A Unified Error Correction Code for Universal Quantum Computing with Identical Particles

TL;DR

It is proposed that the simplest quantum error correction code can be realized directly within the physical qubit, provided that conventional correction and restoration are generalized beyond unitary operations to employ physically implementable reversal operations -- naturally placing logical and physical qubits on equal footing.

Abstract

We present a universal fault-tolerant quantum computing architecture based on identical particle qubits (IPQs), where we find that the first-order IPQ - bath interaction fundamentally differs from the conventional first-order qubit-bath interaction. This key distinction necessitates a redesign of existing strategies to fight decoherence. We propose that the simplest quantum error correction code can be realized directly within the physical qubit, provided that conventional correction and restoration are generalized beyond unitary operations to employ physically implementable reversal operations -- naturally placing logical and physical qubits on equal footing. We further demonstrate that dynamical decoupling (DD) remains effective within this unified framework, and that a decoherence-free subspace (DFS) -- like structure emerges. Unlike previous approximate treatments, our analytically solvable IPQ-Bath model enables rigorous testing of these strategies, with numerical simulations validating their effectiveness.

Figures (3)

• Figure 1: (a) The evolution of the average excitation number for a single identical particle. (b-d) The infidelity of the effective density matrices during (b) information storage, (c) Z-gate operation, and (d) X-gate operation.

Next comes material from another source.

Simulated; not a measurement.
{"material": "amorphous SiO₂/largely crystalline HfO₂ with an oxide layer of 50% In and 50% Th", "family": "dipole layers between amorphous silica and largely crystalline hafnia", "design": {"dopant": "Th", "codopant": "In", "share": 50}, "added_cations_1e14_per_cm2": {"In": 3.63, "Th": 3.63}, "method": "Learned potentials made this structure. NEP89 quenched the two films, and PET-MAD relaxed them, and then, with every mass set to 25 u, melted the middle of the stack at 5000 K, held it at 3200 K for 4.5 ps, cooled it to 1400 K in 9 ps and then to 100 K, and relaxed it. r²SCAN at 500 eV (PAW, Γ point, dipole correction) then relaxed it for up to 12 steps, towards 0.12 eV/Å. Atoms tagged 0 stayed where the potentials put them, and those tagged 2 moved as one body. The undoped stacks' and crystalline oxides' values were calculated beforehand in the DFT code, with the same PAW files. A threshold shift is the vacuum step of a blank, which is the same stack with a layer of HfO₂, less this stack's.", "check_against_measurements": "This method missed its check: for six elements, differences between mean shifts were 0.32 V off, where 0.25 was allowed and predicting no change gives 0.44. That supports a large change's direction, and not its size. The other quantities are unchecked. No measured shift was compared for In. No measured shift was compared for Th.", "limits": "There is no silicon channel, gate metal or fixed charge, and the layer was put at the interface by hand. The potentials have no explicit long-range electrostatics. PET-MAD's energies favour large dipoles more than r²SCAN's do, so it probably exaggerates differences between layers. The slab's free faces can set its gap. The melt's height is fixed by an assumed volume for each oxide, which the added thickness mostly repeats.", "note": "This is one small glass. Its step scatters from glass to glass by 0.6 to 1.2 V, depending on the layer, so only the mean of many is a prediction. A state's shares are as the DFT code divides it among the atoms, and another division would give other shares.", "zero_of_the_shifts": "The blank only adds HfO₂ to HfO₂, which should shift nothing, yet its vacuum step lies 0.26 ± 0.05 V from that of the stack with no layer, for an unknown cause. So the zero of these shifts is unsure by about that much, and those from the blank were mostly more negative than the measured ones. This layer's mean shift is negative from the blank and positive from the stack with no layer, so the calculation doesn't show which way it moves a threshold.", "threshold_shift_of_all_cells_V": {"mean": -0.2, "standard_error": 0.065, "cells": 126, "mean_from_the_stack_with_no_layer": 0.063}, "r2SCAN": {"vacuum_step_hafnia_less_silica_eV": -1.55, "slab_gap_eV": 3.331, "highest_filled_state_shares": {"O": 0.95, "Si": 0.02, "Hf": 0.03, "Th": 0.0, "In": 0.0}, "lowest_empty_state_shares": {"O": 0.54, "Si": 0.02, "Hf": 0.06, "Th": 0.02, "In": 0.35}, "threshold_shift_V": -0.146, "largest_force_left_eV_per_angstrom": 0.065, "dopants": {"In": {"effective_coordination_number": 4.43, "oxygen_bond_angstrom": 2.104, "share_of_its_oxygens_on_Si": 0.44, "share_of_its_oxygens_on_Hf": 0.75}, "Th": {"effective_coordination_number": 5.5, "oxygen_bond_angstrom": 2.352, "share_of_its_oxygens_on_Si": 0.36, "share_of_its_oxygens_on_Hf": 0.77}}, "Si_O_Si_bridges": 39, "oxygens_on_one_Si": 18, "O_O_bonds": 0}, "structure_from_the_learned_potentials": {"cell_angstrom": [10.5, 10.5, 29.0], "elements": "O O O O O Si Si O O O O O O O Si O O Si O O O Si Si Si Si O O Si O O O Si O Si O O O O O O O Si O O O Si O Si O O Si Si O O Si O Si O O Si Si O O O Si O Si O O Si O Si O O O O Hf Hf O Hf Hf O O O O O O O O Hf O O Hf Hf O Hf O Hf Hf O O O Hf O Hf Hf O Hf O Hf O O O O Hf O Hf Hf O Hf O Hf O Hf O O O O O O O O O O O O O O O Hf Hf Hf O O O O O O O O O Th Th In In In Th O Th In O O O O O O", "tags": "0001000011000001111000010111010011111001001001101011111011010011100111102112122122111112222121222111112112221121221212221112111222121122212121121111111111111111111111", "positions_angstrom": [[8.595, 2.858, 5.05], [7.49, 2.323, 7.36], [4.572, 2.184, 7.645], [5.254, 6.581, 11.292], [8.938, 7.068, 8.302], [7.246, 3.088, 5.951], [4.482, 1.883, 6.056], [7.182, 4.684, 6.234], [6.848, 1.908, 11.381], [5.78, 0.345, 9.164], [0.291, 10.341, 7.715], [3.583, 8.041, 5.598], [9.866, 8.601, 6.009], [5.073, 6.066, 6.162], [10.054, 2.414, 5.652], [8.648, 6.051, 10.422], [0.046, 4.735, 11.719], [4.495, 1.404, 9.104], [3.177, 0.526, 9.512], [5.875, 2.416, 5.372], [7.478, 7.368, 6.2], [3.532, 6.531, 6.202], [8.811, 2.454, 8.282], [1.824, 2.561, 13.677], [6.568, 6.095, 6.737], [8.411, 3.439, 9.532], [1.931, 8.659, 10.0], [3.793, 2.844, 11.812], [2.935, 6.519, 7.723], [3.571, 5.078, 9.664], [10.207, 0.818, 5.314], [3.209, 9.513, 6.186], [4.174, 4.393, 12.048], [0.688, 8.81, 11.024], [6.228, 1.405, 14.91], [5.549, 4.799, 15.688], [9.01, 1.127, 9.165], [2.65, 5.409, 5.389], [6.499, 6.269, 8.358], [4.335, 2.452, 10.332], [4.184, 0.282, 5.81], [2.167, 3.931, 5.93], [0.902, 5.627, 9.393], [8.343, 9.506, 7.827], [10.048, 2.59, 7.262], [7.721, 6.83, 9.327], [4.475, 2.008, 13.007], [9.527, 10.202, 8.724], [6.137, 4.334, 10.281], [0.786, 3.398, 5.226], [4.8, 5.144, 10.74], [6.529, 6.048, 15.333], [9.997, 9.506, 10.126], [4.511, 8.738, 9.915], [10.331, 5.896, 10.638], [2.064, 4.099, 7.564], [3.154, 9.414, 9.353], [1.247, 9.508, 12.378], [1.741, 9.798, 5.59], [7.345, 3.372, 10.815], [8.673, 8.107, 7.033], [3.147, 9.31, 7.788], [0.207, 7.307, 11.348], [2.144, 1.097, 14.349], [5.976, 9.426, 9.981], [3.262, 2.797, 5.525], [2.335, 5.307, 8.635], [7.101, 8.266, 9.785], [6.891, 9.888, 16.643], [7.273, 0.179, 15.316], [6.293, 9.737, 11.531], [0.245, 10.005, 6.125], [3.92, 2.787, 23.883], [4.87, 2.806, 20.28], [7.955, 3.951, 12.186], [1.478, 2.786, 23.944], [0.765, 1.123, 19.175], [2.628, 4.535, 23.518], [9.128, 8.035, 21.929], [2.572, 9.348, 13.947], [0.039, 6.285, 22.419], [9.169, 9.79, 23.879], [10.214, 2.603, 20.338], [10.442, 6.438, 20.228], [2.889, 7.863, 18.132], [7.583, 10.092, 19.77], [0.97, 0.8, 17.162], [9.168, 2.79, 23.882], [6.727, 2.787, 23.936], [2.627, 1.035, 23.517], [6.408, 1.038, 22.118], [5.291, 6.159, 20.342], [7.874, 4.537, 23.51], [1.353, 6.509, 18.645], [1.478, 9.784, 23.942], [0.041, 2.787, 22.413], [9.13, 1.044, 21.926], [8.453, 2.684, 16.874], [1.787, 9.364, 17.236], [8.105, 6.106, 19.457], [4.103, 4.325, 18.132], [4.356, 1.347, 17.71], [2.627, 8.034, 23.519], [8.708, 0.981, 15.572], [6.014, 0.783, 12.82], [5.289, 6.288, 22.409], [6.404, 4.538, 22.12], [7.874, 8.036, 23.511], [2.495, 3.753, 14.609], [3.141, 4.181, 19.881], [3.88, 1.038, 21.932], [0.935, 9.28, 15.317], [6.728, 6.288, 23.935], [3.921, 9.79, 23.889], [4.198, 7.789, 19.746], [3.879, 8.041, 21.932], [3.994, 1.012, 19.651], [7.877, 1.038, 23.509], [1.156, 1.036, 22.128], [0.043, 9.785, 22.412], [3.405, 9.499, 16.002], [9.577, 4.539, 19.771], [1.156, 4.516, 19.089], [5.29, 2.787, 22.41], [7.594, 6.2, 16.584], [1.141, 6.014, 16.639], [9.251, 1.425, 18.308], [1.154, 4.538, 22.132], [1.48, 6.285, 23.95], [3.923, 6.288, 23.886], [10.301, 10.124, 20.22], [6.728, 9.788, 23.937], [5.551, 7.387, 15.246], [7.741, 3.334, 19.773], [9.125, 4.543, 21.927], [3.876, 4.541, 21.929], [9.169, 6.286, 23.891], [2.79, 6.247, 20.031], [1.156, 8.031, 22.13], [8.309, 1.414, 20.068], [5.289, 9.788, 22.414], [9.476, 4.203, 13.32], [4.83, 9.724, 20.231], [6.405, 8.038, 22.12], [6.611, 2.977, 17.313], [4.465, 9.728, 13.324], [2.967, 7.384, 13.87], [7.245, 9.859, 13.916], [8.752, 3.828, 15.258], [10.38, 5.785, 14.249], [2.202, 2.654, 12.102], [5.79, 7.827, 12.969], [6.343, 5.066, 18.625], [5.175, 8.777, 16.734], [1.934, 5.835, 14.664], [9.585, 5.665, 16.167], [8.809, 8.331, 19.531], [9.296, 4.287, 17.777], [4.616, 2.809, 16.171], [0.212, 0.718, 15.172], [0.179, 8.202, 18.099], [0.177, 2.565, 13.812], [2.34, 10.302, 19.061], [7.198, 6.174, 13.87], [2.347, 2.278, 19.773], [5.611, 7.558, 18.312]]}, "structure_after_r2SCAN": {"cell_angstrom": [10.5, 10.5, 29.0], "elements": "O O O O O Si Si O O O O O O O Si O O Si O O O Si Si Si Si O O Si O O O Si O Si O O O O O O O Si O O O Si O Si O O Si Si O O Si O Si O O Si Si O O O Si O Si O O Si O Si O O O O Hf Hf O Hf Hf O O O O O O O O Hf O O Hf Hf O Hf O Hf Hf O O O Hf O Hf Hf O Hf O Hf O O O O Hf O Hf Hf O Hf O Hf O Hf O O O O O O O O O O O O O O O Hf Hf Hf O O O O O O O O O Th Th In In In Th O Th In O O O O O O", "tags": "0001000011000001111000010111010011111001001001101011111011010011100111102112122122111112222121222111112112221121221212221112111222121122212121121111111111111111111111", "positions_angstrom": [[8.595, 2.858, 5.05], [7.49, 2.323, 7.36], [4.572, 2.184, 7.645], [5.276, 6.604, 11.147], [8.938, 7.068, 8.302], [7.246, 3.088, 5.951], [4.482, 1.883, 6.056], [7.182, 4.684, 6.234], [6.878, 1.932, 11.417], [5.786, 0.363, 9.156], [0.291, 10.341, 7.715], [3.583, 8.041, 5.598], [9.866, 8.601, 6.009], [5.073, 6.066, 6.162], [10.054, 2.414, 5.652], [8.658, 6.09, 10.422], [0.081, 4.74, 11.659], [4.505, 1.423, 9.107], [3.164, 0.572, 9.482], [5.875, 2.416, 5.372], [7.478, 7.368, 6.2], [3.532, 6.531, 6.202], [8.811, 2.454, 8.282], [1.773, 2.626, 13.598], [6.568, 6.095, 6.737], [8.428, 3.445, 9.531], [1.922, 8.728, 10.034], [3.822, 2.908, 11.828], [2.935, 6.519, 7.723], [3.573, 5.017, 9.626], [10.207, 0.818, 5.314], [3.209, 9.513, 6.186], [4.175, 4.468, 12.006], [0.652, 8.842, 11.024], [6.122, 1.413, 14.935], [5.329, 4.932, 15.595], [9.004, 1.125, 9.162], [2.65, 5.409, 5.389], [6.499, 6.269, 8.358], [4.393, 2.412, 10.392], [4.184, 0.282, 5.81], [2.167, 3.931, 5.93], [0.912, 5.675, 9.37], [8.343, 9.506, 7.827], [10.048, 2.59, 7.262], [7.712, 6.854, 9.329], [4.508, 2.177, 13.091], [9.527, 10.202, 8.724], [6.125, 4.301, 10.215], [0.786, 3.398, 5.226], [4.819, 5.154, 10.67], [6.315, 6.182, 15.276], [9.955, 9.487, 10.117], [4.488, 8.796, 9.938], [10.341, 5.932, 10.613], [2.064, 4.099, 7.564], [3.137, 9.461, 9.348], [1.119, 9.614, 12.367], [1.741, 9.798, 5.59], [7.34, 3.381, 10.796], [8.673, 8.107, 7.033], [3.147, 9.31, 7.788], [0.233, 7.322, 11.356], [2.124, 1.207, 14.334], [5.97, 9.452, 9.981], [3.262, 2.797, 5.525], [2.335, 5.307, 8.635], [7.089, 8.3, 9.751], [6.866, 9.901, 16.637], [7.193, 0.202, 15.302], [6.25, 9.756, 11.536], [0.245, 10.005, 6.125], [3.699, 2.931, 23.771], [4.673, 2.954, 20.167], [7.909, 4.062, 12.14], [1.257, 2.931, 23.832], [0.572, 1.274, 19.059], [2.406, 4.68, 23.406], [8.907, 8.18, 21.817], [2.465, 9.47, 13.908], [-0.182, 6.429, 22.307], [8.947, 9.935, 23.768], [10.028, 2.744, 20.227], [10.242, 6.587, 20.11], [2.705, 8.008, 18.049], [7.362, 10.224, 19.675], [0.82, 0.944, 17.043], [8.947, 2.934, 23.77], [6.505, 2.932, 23.825], [2.406, 1.18, 23.405], [6.186, 1.182, 22.007], [5.06, 6.255, 20.234], [7.652, 4.682, 23.399], [1.16, 6.646, 18.537], [1.257, 9.928, 23.83], [-0.18, 2.932, 22.302], [8.909, 1.188, 21.814], [8.282, 2.778, 16.75], [1.608, 9.494, 17.152], [7.91, 6.214, 19.367], [3.928, 4.419, 18.019], [4.252, 1.388, 17.612], [2.406, 8.179, 23.408], [8.604, 1.045, 15.489], [5.949, 0.814, 12.826], [5.068, 6.432, 22.297], [6.182, 4.682, 22.008], [7.653, 8.181, 23.4], [2.345, 3.875, 14.51], [2.953, 4.32, 19.76], [3.659, 1.182, 21.82], [0.792, 9.384, 15.225], [6.506, 6.433, 23.823], [3.699, 9.934, 23.777], [4.011, 7.917, 19.643], [3.658, 8.186, 21.82], [3.794, 1.148, 19.531], [7.656, 1.182, 23.397], [0.934, 1.181, 22.016], [-0.178, 9.93, 22.301], [3.254, 9.585, 15.93], [9.388, 4.671, 19.653], [0.958, 4.659, 18.956], [5.068, 2.932, 22.298], [7.426, 6.278, 16.482], [0.972, 6.17, 16.512], [9.078, 1.558, 18.186], [0.932, 4.683, 22.02], [1.259, 6.43, 23.838], [3.702, 6.432, 23.774], [10.052, 10.291, 20.095], [6.507, 9.933, 23.825], [5.363, 7.535, 15.241], [7.552, 3.438, 19.659], [8.904, 4.688, 21.815], [3.655, 4.686, 21.818], [8.947, 6.431, 23.779], [2.581, 6.38, 19.92], [0.934, 8.176, 22.019], [8.125, 1.508, 19.948], [5.068, 9.933, 22.302], [9.465, 4.231, 13.22], [4.609, 9.861, 20.129], [6.184, 8.183, 22.008], [6.442, 3.121, 17.167], [4.324, 9.891, 13.231], [2.899, 7.5, 13.749], [7.121, 9.883, 13.909], [8.727, 3.867, 15.14], [10.239, 5.892, 14.12], [2.229, 2.676, 12.046], [5.531, 7.876, 12.911], [6.158, 5.136, 18.552], [5.042, 8.958, 16.714], [1.789, 5.974, 14.551], [9.414, 5.765, 16.039], [8.602, 8.444, 19.412], [9.096, 4.397, 17.664], [4.465, 2.897, 16.037], [0.098, 0.824, 15.05], [-0.004, 8.348, 17.996], [0.119, 2.557, 13.653], [2.13, 10.445, 18.974], [6.937, 6.297, 13.793], [2.157, 2.429, 19.638], [5.468, 7.712, 18.27]]}, "run_times": ["melt and quench of 2 cells with the learned potential PET-MAD, 64 runs (166 atoms): 2,127 to 7,478 s each on 4 vCPUs (AMD EPYC, Intel Xeon).", "r²SCAN relaxation, 128 runs (166 atoms): 109 to 1,569 s each on 16 vCPUs (AMD EPYC, Intel Xeon).", "HSE06 single point, 4 runs (166 atoms): 486 to 1,029 s each on 16 vCPUs (AMD EPYC, Intel Xeon)."]}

The dashed purple lines represent the system without applying LEO pulses, while the blue solid lines show the results with LEO pulses applied. The temperature parameters are set as $\beta = \omega_{0}^{-1}$ and $\Omega = \omega_{0}$. The dotted green lines and the yellow dashed-dotted lines correspond to the decoherence-free subspace (DFS) state for ${a}_{0}(t)$ with $\beta = \omega_{0}^{-1}$ and $\beta = 10\omega_{0}^{-1}$, respectively. System parameters are chosen as $\Gamma = 5G_{k}$, $\gamma = 0.5G_{k}$, and $\omega_{0} = 100G_{k}$. The LEO pulse parameters are configured with pulse strength $c_{0} = 50G_{k}$, pulse width $\Delta\tau = 0.02\pi G_{k}^{-1}$, and pulse spacing $\delta\tau = 0.005\pi G_{k}^{-1}$. The unit $G_{k} = 1$, where $k = 0, x, z$, is used for other parameters, with $G_{0} = 1$ for $H_{\text{S}}^{0} = G_{0} {I}_{2}$.
• Figure 2: (a) The average excitation number as a function of dimensionless time $\Gamma t$. (b) The steady state average excitation number as a function of $1/\beta$. The system parameters are set to $\gamma = 2.5\Gamma$, and $\omega_{0} = 100\Gamma$. No gate operation is used. All other parameters use $\Gamma= 1$.
• Figure 3: The infidelity as a function of dimensionless time $G_{k}t$. (a) Infidelity for different gate operations with $\beta_{1} = \beta_{2} = 0.1\omega_{0}^{-1}$. (b) Infidelity for varying reservoir temperature differences without applying LEO pulses. The system parameters are set to $\Gamma = 5G_{k}$, $\gamma = 0.5G_{k}$, and $\omega_{0} = 100G_{k}$. The LEO pulse parameters include pulse strength $c_{0} = 80G_{k}$, pulse width $\Delta\tau = \pi / 50G_{k}$, and pulse spacing $\delta\tau = \pi / 200G_{k}$. All other parameters use $G_{k} = 1$, with $k = 0, x, z$.